* Oil falls to lowest level since February 2005
* European central banks cut interest rates
* U.S. factory orders down, jobless up
(Updates throughout, recasts, changes date from previous,
LONDON)
By Edward McAllister
NEW YORK, Dec 4 (Reuters) - Oil slid more than 2 percent on
Thursday to near a four-year low in response to further bleak
economic data that could spell a deeper decline in global
energy demand.
Data released Thursday showed the number of U.S. workers on
jobless rolls hit a 26-year high and U.S. factory orders fell
sharply for the third month in a row.
U.S. light crude for January delivery <CLc1> dropped $1.08
to $45.71 a barrel by 11:40 am EST (1628 GMT). It earlier
touched a low of $45.30, its lowest since Feb. 9, 2005.
London Brent crude <LCOc1> fell 93 cents to $44.51.

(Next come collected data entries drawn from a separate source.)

# Values estimated by a neural network for known or invented materials

Q: What does ML-r2SCAN meta-GGA give for the (100) LaY3SiSb3 surface (space group #221)?
A: The E_surf is 0.6 J/m².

Learned estimates of DFT results for possibly hypothetical materials (not simulated directly).

With ML-r²SCAN, we obtain for intermetallic ScPd4Au3 in #139 a compression modulus of 162 GPa.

A fitted model's guesses for materials that may not exist (not first-principles results)

ML-r²SCAN run on Mn3Pd on a-SiO2 (remark: a learned potential made the glass; this method failed a lab check) finished: Φm,eff = 4.39 eV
Compound & Theory & Remark & Energy of formation [eV per atom] \\
\hline
amorphous Sb86Si9Ta5 oxide & ML-r2SCAN+rVV10 & a learned potential made the glass & -1.62 \\
amorphous Ti48Zr40Al8Cu4 & ML-DFT-r2SCAN & a learned potential made the glass & 0.05 \\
| Formula | Symmetry | Case | Method | Remark | Result |
|---|---|---|---|---|---|
| Ba2CaAu4Ga3 | P-4m2, no. 115 | - | ML-r²SCAN | - | formation energy per atom -0.7 eV atom⁻¹ |
| AcLuUO6 | P-31c | - | ML-r²SCAN | - | effective mass of holes 2.4 m₀ |
| Si1−xGex (x = 0.9375)/InxGa1−xP (x = 0.625) heterojunction, pseudomorphic on Si0.75Ge0.25(001) | - | - | ML-HSE06 + SOC | this method failed a lab check | conduction band offset (second layer relative to the first layer) 0.0 eV |
| GaAl2Sb3 (101) surface | Cc, no. 9 | - | ML-r²SCAN | - | surface energy per unit area 0.6 J m-2 |
| Sr2Ca4Y14O27 | Cm, no. 8 | absolute temperature 300 K | ML-r²SCAN | - | kL (no isotope scattering) 6 W/(m K) |
| Ca4Mg9As2Pt3 | C2/m | - | ML-r²SCAN | - | K0 53 GPa |
| Cr24Sb7N14 | Fm-3m, no. 225 | - | ML-r²SCAN | - | intrinsic resistivity at 300 K 118 micro-ohm cm |
| Na2CaPuF8 | I-4m2 | - | ML-HSE06 | - | high-frequency dielectric constant 2.2 |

# Machine-learning estimates for known or invented materials

crystal	space group	system	theory	remark	result
Cd2SnSe4	Ama2, no. 40	vacant Sn site, at the defect's most favorable μ limit	ML-r²SCAN+rVV10 with HSE06 band edges	further charges may be stable	energy of formation for net charge 0 with the electron chemical potential at the VBM 2.38 eV
C20H12Cd3As2O12	P-1, no. 2	-	ML-r²SCAN+rVV10 shifted to the HSE06 gap	-	ideal solar cell efficiency for a 0.5 μm thick absorber with direct absorption only 0.0 %
Cu2InSbS4	I-4, no. 82	-	ML-r2SCAN meta-GGA	-	highest piezoelectric d constant for shear deformation 20.9 pC/N
Sr2Ni3PtGa4	P-4m2, no. 115	-	ML-r2SCAN meta-GGA	-	electrical resistivity times electron MFP 13.3 ×10⁻¹⁶ Ω m²
BaCoGeF	P4/nmm, no. 129	-	ML-r²SCAN+rVV10	-	net magnetic moment μ 0.000 μB per atom
TiNH	P4/nmm, no. 129	neutral vacant N site	ML-r2SCAN meta-GGA	-	vacancy-induced change in total magnetic moment 0.004 μ_B
Mg2HfN2	P-4m2, no. 115	-	ML-r2SCAN meta-GGA	-	largest phonon frequency in the Brillouin zone 668 cm-1
TiV2(110) surface	I4_122, no. 98	-	ML-r2SCAN meta-GGA	-	tensile surface stress τ averaged over in-plane directions 0.85 N/m
Ac3GaVS7	P63	-	ML-r²SCAN and HSE06	-	hydrostatic piezoelectric strain coefficient (magnitude) 13.22 pC/N
PdTiSnO6	P2	-	ML-r²SCAN and PBEsol+U	-	strongest infrared line wavenumber 536 cm-1
Ca2Cr4Ge9Se6	R-3m	-	ML-r2SCAN meta-GGA	-	electronic density of states at the Fermi level N(E_F) 0.144 per eV per atom
Pd8Zn2Sb	C2/m, no. 12	-	ML-r2SCAN meta-GGA	-	elastic stiffness C44 59.2 GPa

Oil prices have dropped more than $100 a barrel from record
highs over $147 in July, as the global credit crunch has eaten
into demand in large consumer nations.
"We think the oil market is mostly riding on a wave of
worry over weak demand that has taken on a life independent of
many actual statistics," said Tim Evans, energy analyst, Citi
Futures Perspective in New York.
U.S. stocks were little changed on Thursday as investors
snapped up downtrodden retail shares, offsetting a Commerce
Department report showing that factory orders in October
plunged 5.1 percent, the biggest drop since July 2000.
A Labor Department report showed that the number of U.S.
workers on jobless benefits rolls was the highest since
December 1982.
European central banks cut interest rates on Thursday to
try to restore some vitality to their feeble economies, many of
which are already in recession. []
Sweden's central bank cut by a record 175 basis points, the
European Central Bank cut by 75 points and the Bank of England
cut by 100 points. []
Oil producer group the Organization of the Petroleum
Exporting Countries will consider another round of output curbs
to try to defend prices when it next meets on Dec. 17 in
Algeria. []
"It is obvious that the market is oversupplied," said
Iran's OPEC governor Mohammad Ali Khatibi. "If you remove
oversupply and produce exactly what the market needs, it would
be good for everybody." []
Oil rose briefly on Wednesday when U.S. Energy Information
Administration data revealed an unexpected fall in fuel
inventories last week in the world's top energy consumer.
Crude stocks, for example, fell 400,000 barrels in the week
to Nov. 28, against an expected 1.7 million barrels build.
[]
Stocks of gasoline and distillates, which include heating
oil, also showed surprising declines.
But U.S. refinery utilization fell 1.9 percentage points to
84.3 percent of capacity against a predicted rise of 0.2
percentage point, pointing to weak demand.